Innovation is a recurring theme throughout the report. Poudre Valley Rural Electric Association (PVREA) in northern Colorado enhanced resilience for a remote mountain community by installing a microgrid system that leverages an 8 kW photovoltaic; a 130 kW propane generator and a 140 kW/446 kWh Tesla Powerpack. The generator can not only carry some of the load, but also recharge the battery. “In theory, the system can function indefinitely as long as there is propane in the tank,” PVREA Energy Resources Specialist Tony Francone said.
Great River Energy (GRE), a Minnesota-based generation and transmission cooperative, partnered with Massachusetts startup Form Energy on a first-of-its-kind, multiday storage project that relies on iron and air as its core components. GRE will leverage the technology for a 1.5 MW, grid-connected storage system that will be capable of delivering its rated power continuously for 100 hours.
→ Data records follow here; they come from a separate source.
## C2H4CdCl2N4 (P21/c)
ML-r2SCAN+rVV10 results
E_coh (SOC): 4.15 eV per atom

## Pb₃Se₂S (#71)
ML-r2SCAN+rVV10 results
E_coh (SOC): 2.97 eV per atom

## Cr2GaCu2Si2Se7 (Cm)
ML-r²SCAN results
E_coh (SOC): 3.63 eV per atom

## Ga2Cu2PdPtPb2 (P1)
ML-r²SCAN results
E_coh (SOC): 3.45 eV per atom

## CuGe₃Te₄ (#44)
ML-r2SCAN+rVV10 results
E_coh (SOC): 3.10 eV per atom

## MgTa₂Cu₉ (#139)
ML-r²SCAN results
E_coh (SOC): 4.27 eV per atom

## CuTh₄Ge₅ (#123)
ML-r²SCAN results
E_coh (SOC): 5.22 eV per atom

## La₆Sc₂Zn₁₆Cu₁₃Si₃Sn₃ (#6)
ML-r²SCAN results
E_coh (SOC): 3.35 eV per atom

## Ba₂BAu₅ (#107)
ML-r2SCAN+rVV10 results
E_coh (SOC): 4.18 eV per atom

## Co12As2PtRh (Cmmm)
ML-r²SCAN results
E_coh (SOC): 4.48 eV per atom

## Ca2PdIr3Si4 (I4mm)
ML-r²SCAN results
E_coh (SOC): 5.52 eV per atom

## NaTl₄In₅Se₁₀ (#140)
ML-r2SCAN+rVV10 results
E_coh (SOC): 3.01 eV per atom

## Li2GeTe2Se (Cmc21)
ML-r2SCAN+rVV10 results
E_coh (SOC): 3.05 eV per atom

## In₃BW₄O₁₂ (#58)
ML-r²SCAN results
E_coh (SOC): 5.85 eV per atom

## Sc5As2Se4 (C2/m)
ML-r2SCAN+rVV10 results
E_coh (SOC): 5.26 eV per atom

## Al₄Au₂In₅ (#10)
ML-r²SCAN results
E_coh (SOC): 3.02 eV per atom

The report also highlights a number of innovative approaches in the area of distribution system hardening. To protect poles from fire damage, Plumas-Sierra Rural Electric Cooperative in Portola, California, relies on mastication, fire-resistant mesh and flame retardant. The cooperative utilized all three approaches when it battled the monstrous Dixie Fire from July 13 to October 25, 2021.
Florida Keys Electric Cooperative (FKEC) is protecting the structural steel inside 114 water crossing concrete transmission poles with LifeJacket technology, which consists of two 50-pound zinc anodes that significantly reduce corrosion and concrete spalling in future years.
The report also looks at how electric cooperatives are thinking differently about planning for resilience. Baldwin EMC in Alabama is highlighted for continually applying lessons learned to strengthen its emergency response plan. FKEC utilized funding from FEMA’s Hazard Mitigation Grant Program to help reduce the cost of new investments from $26 million to $3.25 million.